| Exercise aim |
Set down exactly the lines below between the line holding "With DFT (LDA), we" and the line holding "Experimentally, W0.5Mo0.5Se2 (alloy, P63/mmc)", inclusive; no other line belongs in the answer.

--

Computed values

Calculations on NaCuH2S2 (Pccm) with WC (remark: doubtful: it relaxed to a cell whose proportions differ from the given one's by over 8%) yield a mean atomic volume of 15.5 Å3/atom.
With DFT (PBEsol), we obtain for CoAl3 (Pm-3m) (+2.4% [111] uniaxial strain) (remark: without LO-TO splitting) a maximum zone-center phonon frequency (no LO-TO splitting) of 422 cm-1.
With DFT (LDA), we obtain for ordered Ge1.5Si1.5N4 (C2) (-1% (010) biaxial strain) (remark: doubtful) a hole effective mass mh* harmonically averaged over directions of 1.371 mₑ.
With optB88-vdW, we obtain for MoSiC2 (R3m) (remark: doubtful: it includes the strain energy of another functional's geometry) a formation energy of 0.22 eV/atom.
Experimentally, W0.5Mo0.5Se2 (alloy, P63/mmc) has a smallest direct gap of 1.6 eV (80 K, reflectance). With DFT (PBEsol), we obtain for ordered W0.5Mo0.5Se2 (P-6m2) a theoretical lowest direct bandgap of 1.336 eV.
With DFT (PBEsol), we obtain for TaNb2WRu2 (P4mm) (-0.75% (110) biaxial strain) a mean atomic volume of 15.7 Å3/atom.
With WC, we obtain for antiperovskite Sc3InN (Pm-3m) a formation energy of -1.24 eV/atom.
Calculations on Ti3Ta2NbC6 (P3m1) (+2.4% biaxial strain in the (0001) plane) with DFT (PBE) yield an electronic density of states near the Fermi level (within about 0.4 eV) of 0.298 states/eV per atom.
With PET-OMat-S+D3(BJ) (machine-learned potential), we obtain for Ga8TeSe7 (P3m1) a compression modulus of 31 GPa.
In the lab, LiF (Fm-3m) shows a volume of 8.17 Å³/atom (diffraction). Calculations on LiF (Fm-3m) with DFT (PBE) yield a mean atomic volume of 8.4 Å3/atom.
Calculations on molybdenum monocarbide (Fm-3m) (lattice fixed to that of VC) with DFT (PBE) yield a compression modulus of 607 GPa.
With PET-MAD-S 1.6 (machine-learned potential), we obtain for LiLa4CuO8 (Cmmm) (+2.4% uniaxial deformation along [100], cell otherwise fixed) an E_strained − E_unstrained of 4.775 meV atom⁻¹ and a uniaxial stress (+ tensile, − compressive) of 4.802 GPa.
Calculations on YAl2Si2 (P-3m1) (-1.2% [1-100] uniaxial strain) with DFT (PBE) yield an electronic density of states near the Fermi level (within about 0.2 eV) of 0.332 states/eV per atom, an E_strained − E_unstrained of 1.017 meV atom⁻¹ and a uniaxial stress (+ tensile, − compressive) of -1.260 GPa.
With PET-OMAD-S (machine-learned potential), we obtain for BaSrHgP2 (P3m1) a compression modulus of 43 GPa.
With DFT (r2SCAN), we obtain for SrAl2B2O7 (R32) a theoretical bandgap of 5.25 eV.
Experiment gives V (Im-3m) a bulk modulus of 158 GPa. With MACE-MPA-0 (machine-learned potential), we obtain for bcc vanadium metal a compression modulus of 185 GPa.
Calculations on CuCoOSe (R3m) with DFT (r2SCAN) (remark: doubtful: it includes the strain energy of another functional's geometry) yield a formation energy of -0.46 eV/atom.
Calculations on PtPd2NiSi4 (Pm) with PET-OMAD-S (machine-learned potential) yield a mean atomic volume of 14.0 Å3/atom.
In the lab, SiC (P63mc) shows a band gap of 2.86 eV (8H, indirect, exciton gap). Calculations on 8H-SiC (P63mc) with HSE06@PBE yield a theoretical bandgap of 2.71 eV.
Calculations on AgBGe (P63/mmc) (on the lattice of AgBSi) with DFT (PBE) yield a theoretical bandgap of 0.00 eV.
With rev-vdW-DF2, we obtain for ordered W0.25Mo0.75O2 (P-6m2) (-1% [1-100] uniaxial strain) a me* of 0.65 mₑ.
Calculations on FeGeSi (Fmmm) (+3% biaxial (001) strain at constant perpendicular cell length) with DFT (LDA) yield a total magnetic moment per atom of 0.00 μB/atom.
Calculations on full-Heusler VFe2Sn with DFT (PBEsol) (remark: not the ground state) yield a max. atomic spin moment ms of 0.583 μB.
With DFT (r2SCAN), we obtain for AuTe2I (Pmma) (-0.8% [010] uniaxial strain) (remark: doubtful) an electronic density of states near the Fermi level (within about 0.2 eV) of 0.092 states/eV per atom.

--

| Exercise output |
With DFT (LDA), we obtain for ordered Ge1.5Si1.5N4 (C2) (-1% (010) biaxial strain) (remark: doubtful) a hole effective mass mh* harmonically averaged over directions of 1.371 mₑ.
With optB88-vdW, we obtain for MoSiC2 (R3m) (remark: doubtful: it includes the strain energy of another functional's geometry) a formation energy of 0.22 eV/atom.
Experimentally, W0.5Mo0.5Se2 (alloy, P63/mmc) has a smallest direct gap of 1.6 eV (80 K, reflectance). With DFT (PBEsol), we obtain for ordered W0.5Mo0.5Se2 (P-6m2) a theoretical lowest direct bandgap of 1.336 eV.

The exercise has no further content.